Could theological education be part of the solution for trauma? Leadership at Ukrainian Baptist Theological Seminary and Southeastern Baptist Theological Seminary thinks so.
Sirens cut the interview short. The familiar alarms began to blare in her ears as she wrapped up a morning Zoom call explaining how the seminary partnership between Southeastern Baptist Theological Seminary in Wake Forest, North Carolina and the Ukrainian Baptist Theological Seminary in Lviv, Ukraine, had personally impacted her life and ministry.
Iryna Los, chief of staff for the president of the Ukrainian seminary, ended the Zoom call abruptly.
She is used to these alarms.
It was time to shelter in the basement of the newest facility at the seminary — a basement that doubles as a bomb shelter. She was calm as she ended the call, explaining that the siren might not mean Lviv is actively being bombed, but does indicate danger somewhere nearby.
Maybe she was calm because she knows her mom, dad, grandma, one of her sisters, and nieces and nephews are safe. They’re in another region of Ukraine, nestled in the mountains four to five hours by car away from Lviv and near the border of Romania.
Los is thankful for their safety since it took convincing to get her parents to pack themselves and her grandma up and leave their military city near Kyiv at the beginning of the war to move to Lviv. It was another hard decision for her family to further evacuate, making them some of Ukraine’s internally displaced population.
Los could have chosen the same safety and the familiarity of being with family. As a single 33-year-old woman, no one would have blamed her.
Part of the solution
“When the war started, I decided I would not leave Lviv,” she shared. “I wanted to be a part of the ministry the seminary does.”
So, she took this Zoom call from a third floor, open concept office in Lviv, acutely aware of the danger she could be in, even in a relatively calm area of Ukraine, because she knew she wanted to be a part of the solution for her people.
Because she stayed, she’s now a key part of the leadership team for the seminary’s WeCare program, as well as a student coach, a leader in the women’s ministry of the seminary, and her role as the chief of staff to seminary president Yaroslav Pyzh.
WeCare centers are the seminary’s strategic approach to helping the millions of internally displaced Ukrainians with humanitarian needs, spiritual care, trauma care and educational activities. They also foster dialogues between churches, city authorities and volunteer organizations. These centers are in 14 cities across the country, and the goal is to help these institutions interact and serve the city together.

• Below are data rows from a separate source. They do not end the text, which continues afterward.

Calculated properties

| formula | space group | method | result |
|---|---|---|---|
| RbSrCl3 | Pnma | r²SCAN+rVV10 | electron mass (along a) 0.43 m_e; electron mass (along c) 0.43 m_e; electron mass (along b) 0.44 m_e |
| EuLiBS₃ | Pnma | r2SCAN | electron mass (along b) 0.69 m_e; electron mass (along c) 0.89 m_e; electron mass (along a) 4.4 m_e |
| CoTmCsS₃ | Cmcm | r²SCAN+rVV10 | electron mass (along c) 1.8 m_e; electron mass (along a) 3.2 m_e |
| palladium diarsenide (PdAs₂) | C2/c | r2SCAN | electron mass (along b) 0.15 m_e; electron mass (at 3° from c) 0.19 m_e; electron mass (at 3° from the normal to the bc plane) 0.43 m_e |
| Ta₂MnCa₂O₈ | C2/c | r²SCAN+U | electron mass (at 15° from c) 2.7 m_e; electron mass (at 15° from the normal to the bc plane) 7.8 m_e; electron mass (along b) 45 m_e |
| U₃LiK₃S₈ | R-3m | r²SCAN+rVV10 | electron mass (in the ab plane) 3.1 m_e |
| VTaBaO₆ | P3 | r2SCAN | electron mass (in the ab plane) 8.8 m_e; electron mass (along c) 25 m_e |
| BiY₂Tl₃Se₆ | C2/m | r²SCAN+rVV10 | electron mass (along [10−1]) 0.15 m_e; electron mass (at 6° from [101]) 0.40 m_e; electron mass (along b) 0.41 m_e |
| HgCa₂K₃F₉ | P-3m1 | r2SCAN | electron mass (in the ab plane) 0.97 m_e; electron mass (along c) 1.2 m_e |
| C₈H₈N₂O₄S₂ | P2₁/c | r²SCAN+rVV10 | electron mass (at 17° from the normal to the bc plane) 1.0 m_e; electron mass (at 17° from c) 3.2 m_e; electron mass (along b) 9.8 m_e |
| URb₂Sb₂Se₆ | C2/m | r²SCAN+rVV10 | electron mass (at 6° from a) 17 m_e; electron mass (along b) 34 m_e |
| NaBeCrS3 | Cmcm | r2SCAN | electron mass (along c) 0.40 m_e; electron mass (along a) 3.8 m_e |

Calculated properties

According to LAK on r2SCAN geometries, a Ga atom (neighbours O at 1.82, 1.86, 1.86 and 1.96 Å; nearest metal In at 3.01 Å; 2.01 Å from the defect) at an O vacancy (charge +1; the missing O was bonded to 1 In, 1 Ga and 2 Zn; nearest metals In at 1.7 Å, Ga at 2.0 Å, Zn at 2.3 Å, Zn at 2.6 Å and Ga at 3.5 Å) in amorphous InGaZnO4 quenched at 3 K/ps (remark: a learned potential made the glass; this form is never the stable one in HSE06) has a net s spin on the atom (in its PAW sphere) of -0.003 electrons, a net p spin on the atom (in its PAW sphere) of -0.003 electrons and a net d spin on the atom (in its PAW sphere) of 0.004 electrons.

When tetragonal W2SnP [P4mm] is calculated with SOGGA11, the density of electronic states g(E) within roughly 0.2 eV on either side of the Fermi level is 0.571 states/eV per atom and the avg. Fermi velocity vF is 3.676 10⁵ m/s.

When tetragonal TaNi2Si2 [I4/mmm] is calculated with LDA, the density of electronic states g(E) within roughly 0.2 eV on either side of the Fermi level is 0.466 states/eV per atom.

When trigonal Sr3N2 (strontium nitride) [P-3m1] is calculated with PBEsol, the density of electronic states g(E) within roughly 0.2 eV on either side of the Fermi level is 0.854 states/eV per atom.

We ran LDA on W2MoPt [P4/mmm] and found that its density of electronic states g(E) within roughly 0.2 eV on either side of the Fermi level is 0.751 states/eV per atom and its avg. Fermi velocity vF is 6.489 10⁵ m/s.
Crystal; System; Method; Net spin on all the C atoms [electrons]; Net spin on all the O atoms [electrons]; Net spin on all the Si atoms [electrons]
4H-SiC; vacancy–O defect pair (V_Si–O_i), 4H phase, S = 1/2 center at the Si h site, net charge -1 e, local symmetry close to Cs; DD-PBE0 on HSE06 geometries; 0.88; 0.05; 0.07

DFT results

An ultrathin sheet of PbSeTeZn (parallel-stacked bilayer, Se on top of Zn) was studied in r2SCAN+D3(BJ), where its calculated lowest direct band-gap energy E_dir equals 1.407 eV.
Within DFT-PBEsol, BCSc4 (#74) (1/1 SL) is found to have a mean density of states in a window of roughly ±0.4 eV centred on EF of 0.992 states/eV per atom.
Ga2GeTe (#166) was studied in DFT-r2SCAN, where its formation energy per atom equals 0.04 eV atom⁻¹.
KNaCd2Bi2 (P-3m1) was studied in BEEF-vdW (remark: doubtful: it includes the strain energy of another functional's geometry), where its formation energy per atom equals -0.27 eV atom⁻¹.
An Au dopant on a B site in h-boron nitride was studied in r²SCAN+rVV10 (remark: the spin is unsure), where its local moment on the Au atom (charge -1, in its PAW sphere) equals 0.20 μB.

rhombohedral AuCu3(11-20) slab (R-3m, rhombohedral), 8.1 Å film; PBE; vacuum work function 4.34 eV
trigonal MgCd2Zn3O6 (P31m, trigonal); AM05; CBM effective mass 0.15 m0
Mg4CdSe5 (R3m), (11-20) surface, 4.3 Å film; PBE; surface energy 0.34 J m⁻²
orthorhombic HfWO4 (Cmmm, orthorhombic), Sn-on-W substitution (Sn_W), 1 in 4; PBEsol; a-axis lattice constant 6.780 angstrom; b-axis length 6.876 angstrom; lattice parameter c 3.108 angstrom; avg. dopant–NN distance (6 neighbors) 2.169 angstrom; ΔV/V (per-atom volumes) 2.078 %
monoclinic CuAl7 (C2/m, monoclinic), neutral missing Cu atom (V_Cu), 32-atom cell, Al-rich; SevenNet-l3i5 (machine-learned potential); formation enthalpy 0.52 eV
akimotoite (MgSiO3) (R-3, rhombohedral), (0001) slab, 18.3 Å film; PBE; ionization potential (IP) 5.14 eV
2H-SnS2 (P-3m1, trigonal), ultrathin sheet, 3 layers; PBE+D3(BJ); ionization potential (IP) 6.68 eV; vs expt.: SnS2 (P-3m1): ionisation energy 6.44 eV (single crystal, 300 K, slight surface contamination, possible band bending, XPS)
NaCl-type TlBr(001) slab, 6.8 Å film; PBE; electron affinity 2.46 eV
Se (Pbam), S substituting for Se, 1 in 32; PBE (remark: doubtful); density of electronic states g(E) within roughly 0.4 eV on either side of the Fermi level 0.436 states/eV per atom
monoclinic Al2B3As4P (Cm, monoclinic); PET-MAD-S 1.6+D3(BJ) (machine-learned potential); isotropic shear modulus μ (Hill approximation) 74.27 GPa; Young's modulus (Voigt–Reuss–Hill average) 179.2 GPa; largest normal-mode wavenumber at the simulation cell's Brillouin-zone center 663.2 1/cm; energy relative to the composition-weighted average of Al2B3P5 and Al2B3As5 in their Cm forms 16.04 meV atom⁻¹; ν_VRH 0.206; Vickers hardness H_V from an empirical formula 11.21 GPa
orthorhombic Hf5ZrNi3Pt3Ge6 (Pmm2, orthorhombic); PET-OMat-S (machine-learned potential); E_form -0.84 eV/atom
orthorhombic ordered Ba0.5Sr0.5Si6 (Amm2, orthorhombic); LDA; average distance d_avg from Ba to the 18 nearest atoms 3.400 angstrom
orthorhombic PbHfO3 (Pbam, orthorhombic), neutral missing Pb atom (V_Pb) (8-fold site), 40-atom cell; PBEsol (remark: doubtful: the moment doesn't fit the electron count, so bands are partly filled on this k-mesh); total magnetic moment per cell 0.651 Bohr magnetons; maximum local spin moment 0.061 Bohr magnetons
hexagonal PaPt3 (P63/mmc, hexagonal), Zr-on-Pa substitution (Zr_Pa), 1 in 6; r²SCAN; density of electronic states g(E) within roughly 0.4 eV on either side of the Fermi level 0.456 states/eV per atom
Hf3AlN (Cmcm), Cl substituting for N, 1 in 6; PBEsol; substitution energy 3.31 eV
L12-ordered Fe3Pt(111) slab, 8.6 Å film; LDA; density of electronic states g(E) within roughly 0.2 eV on either side of the Fermi level 1.323 states/eV per atom; near-E_F spin polarization -55.71 %; maximum local spin moment 2.784 Bohr magnetons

First-principles data

PET-OMat-S (machine-learned potential) gives TaWMo in P3m1 a volume per atom of 16.6 Å^3/atom.
PBEsol+D3 predicts that the (110) surface of tetragonal F$_2$Zn (13.6 Å thick layer) has an ionisation energy of 8.16 eV.
Experiment gives YNbO4 (C2/c) an optical gap of 4.4 eV (luminescence excitation spectrum). PBE predicts that YNbO4 in P2/c has a theoretical E$_{gap}$ of 3.34 eV.
PBE predicts that a neutral Ga-on-Sc antisite (site 1 of 2) in GaN$_6$Sc$_2$Y$_3$ in P3m1 (supercell size: 36 atoms, reference: pure elements) (remark: doubtful: it includes the strain energy of another functional's geometry) has a defect formation energy of 4.17 eV.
Calculated properties

Formula & Symmetry & Case & Theory & Remark & Result & measured \\
\hline
cubic MgO$_2$ (magnesium peroxide) & Pa$\bar{3}$ & under biaxial strain of -1.5% in the (001) plane, other dimensions fixed & GLLB-SC & - & calculated smallest direct gap 6.929 eV & MgO2 (Pa-3): optical gap = 4.41 eV (nanostructure, UV-Vis absorption) \\
triclinic CdZrPbO$_5$ & P$\bar{1}$ & - & HISS+SOC & - & calculated smallest direct gap 3.600 eV & - \\
orthorhombic Sc$_3$AlN$_4$ & Cmmm & (001) in-plane biaxial strain of -1.5% & r²SCAN & - & calculated smallest direct gap 0.544 eV & - \\
tetragonal HgZn$_4$Te$_5$ & I$\bar{4}$m2 & at 4 GPa & HSE06 & - & calculated smallest direct gap 1.858 eV & - \\
hexagonal GaBNAs & P$\bar{6}$m2 & under biaxial strain of -3% in the (0001) plane, other dimensions fixed & HSE06+D3 & - & calculated smallest direct gap 0.594 eV; energy relative to the unstrained cell 55.32 meV/atom; mean in-plane stress, positive in tension -18.99 GPa & - \\
ScAsO4 & Cmmm & - & HSE06 & - & calculated smallest direct gap 2.702 eV & - \\
tetragonal LiLa$_2$AuO$_2$Te$_2$ & P$\bar{4}$m2 & - & PBEsol+D3 & - & calculated smallest direct gap 1.289 eV & - \\
NaCuSe & P-6m2 & - & vdW-DF & doubtful: the gap is so narrow that the bands may be crossed or inverted & calculated smallest direct gap 0.156 eV & - \\
hexagonal NaIrTe$_2$ & P6$_3$/mmc & - & PBEsol+SOC & doubtful: the gap is so narrow that the bands may be crossed or inverted & calculated smallest direct gap 0.406 eV & - \\
MgAgAs-type TiPtGe & - & (001) in-plane biaxial strain of -0.8% & RS-DDH & - & calculated smallest direct gap 2.165 eV & - \\
orthorhombic GaBNP & Pmc2$_1$ & - & evGW0@r²SCAN & - & calculated smallest direct gap 1.665 eV & - \\
monoclinic KLa$_2$NbO$_6$ & C2/m & (010) in-plane biaxial strain of -1.5% & evGW0@r²SCAN & - & calculated smallest direct gap 5.914 eV & - \\
AuCuInGaTe4 & I-4 & - & HSE06 & - & calculated smallest direct gap 0.704 eV; hole mass (harmonic mean over directions) 0.144 m_e & - \\
wurtzite MgTe & P63mc & - & GW (G0W0@HSE06) & - & calculated smallest direct gap 4.156 eV & band gap = 3.49 eV (β, wurtzite, direct) \\
orthorhombic InAlPAs & Pmm2 & - & LDA & - & calculated smallest direct gap 0.873 eV & - \\
TiSiO4 & I-4 & +1.5% biaxial strain in the (001) plane & GW (G0W0@HSE06) & - & calculated smallest direct gap 7.689 eV & - \\
orthorhombic Zn$_2$HfO$_4$ & Imma & - & HSE06 & - & calculated smallest direct gap 4.371 eV & - \\
Ba4SbCl5 & Immm & on the lattice of Ba4AsCl5 & HSE06 & - & calculated smallest direct gap 1.808 eV & - \\
SrThCl6 & R-3 & +0.75% shear strain between [11-20] and [0001] & RS-DDH & doubtful: the k-points may have missed a band edge, or a crossing of bands & calculated smallest direct gap 8.299 eV & - \\
rhombohedral CdGaPSe & R3m & - & WC & - & calculated smallest direct gap 0.503 eV & - \\
rhombohedral Li$_2$MgZnH$_6$ & R3 & at 12 GPa & GW (G0W0@PBE) & - & calculated smallest direct gap 5.061 eV & - \\
wurtzite cadmium selenide & - & (10$\bar{1}$0) in-plane biaxial strain of +1% & HSE06 & - & calculated smallest direct gap 1.454 eV; energy relative to the unstrained cell 1.300 meV/atom; mean in-plane stress, positive in tension 0.717 GPa & unstrained CdSe (hexagonal, P63mc): band gap = 1.7 eV \\
rhombohedral Al$_5$AsSb$_4$ & R3m & at 1.5 GPa & HSEsol & - & calculated smallest direct gap 1.199 eV & - \\
triclinic CuPbAsO$_4$ & P$\bar{1}$ & - & HSE06 & - & calculated smallest direct gap 3.423 eV & - \\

Crystal & Space group & Method & E$_{form}$ [eV atom⁻¹] \\
\hline
CdGaAlSTe$_2$Se & P1 & r2SCAN meta-GGA & -0.71 \\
Computed values

## elementary step NH(ads) + O(ads) → OH(ads) + N(ads) on Cu(111)
RPBE//rev-vdW-DF2 results
remark: not checked against measurements
reaction energy relative to isolated adsorbed species, without coadsorbate interactions: 0.69 eV

## the reaction cyclo[CH(O)CHCHCHCH]* → (Cp)* + O* on Ru(0001)
rev-vdW-DF2 results
remark: not checked against measurements
reaction energy relative to isolated adsorbed species, without coadsorbate interactions: -1.49 eV

## clean (110) surface of tungsten, reaction [C2H6N]* + HfCpCl3 → Cl* + [C2H6N]Hf(C5H5)Cl2 (HfCpCl3 = trichloro(cyclopentadienyl)hafnium) at a full inhibitor layer of bis(dimethylamino)dimethylsilane (bound by SiMe2(NMe2)2 → SiC4H12N* + C2H6N*; 1.3 per nm²), cell footprint 1.48 nm²
optB88-vdW//r2SCAN+rVV10 results
remark: not checked against measurements
reaction energy before product desorption, relative to the separated reactants: -0.91 eV

## ligand dissociation step *Al(CH$_3$CH(CH$_2$)CH$_3$)3 → *Al(CH$_3$CH(CH$_2$)CH$_3$)2 + *CH$_3$CH(CH$_2$)CH$_3$ over the Al–Ir-terminated IrAl (110) facet
r2SCAN+rVV10//rev-vdW-DF2 results
remark: this method puts whole depositions too far uphill
reaction energy relative to isolated adsorbed species, without coadsorbate interactions: -1.13 eV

She’s been well-equipped to be part of the solution for her people partially because she chose to finish her master of theological studies through UBTS’s partnership with SEBTS. She did this even when she, her professors and the rest of her cohort knew war was imminent, and this time, the conflict with Russia wouldn’t be localized. This program is a component of the Global Theological Initiative of Southeastern Seminary.
‘One of Southeastern’s best kept secrets’
Anna Daub, director of special projects and partnerships for GTI, describes this program as one of “Southeastern’s best kept secrets.” Knowing that Southeastern Seminary cannot fulfill the Great Commission alone, GTI focuses on language curriculum and leadership training in partnership with other seminaries and higher education institutions around the globe, Daub explained.
In fact, most of this Ukrainian cohort decided to finish their degrees amid the raging conflict. And as they did, the 21 leaders in Ukrainian biblical and theological education were able to strategize during their leadership class, via Zoom, how they were going to lead well during and after the impending war.
They began thinking through how to turn their facilities into a refugee center, knowing that their proximity to the border would bring thousands through their campus. With the newer facility’s bomb shelter-type basement, the school paused classes and focused on that for a time.
This cohort, who started their program in 2017, graduated in May 2022. They were recognized in absentia at Southeastern’s graduation ceremony, and in October, they were able to host their own graduation ceremony, complete with diplomas from SEBTS and video greetings from faculty.
In May, however, the seminary resumed classes, with the goal of continuing their mission and re-establishing some form of normalcy for students.
While the partnership paused during the first year of war, it has pivoted now. The focus is on offering sound biblical counseling courses and a program that will help Ukrainians in the country and outside the country minister to their broken countrymen and women.
Trauma is and will continue to be a growing concern. Millions have been displaced, leaving behind fathers, brothers and other loved ones. Training is offered to leadership and lay counselors to share hope and healing amidst the trauma.
As the Ukrainian diaspora grows, the goal of this program will be to equip them to serve those who need the love and care of Jesus around them.
For Los, she’s thankful for the program she finished. She sees that it equipped her as she leads the WeCare program.
“For me, this training has been crucial,” Los said.
“War is pure evil, and there is nothing good about this,” Los noted. “But at the same time, what we see is that many people are now open to hear the gospel. Many churches have started to be refugee centers. They are now sharing the gospel with people who are trusting the church more because the church helped them in this crisis.”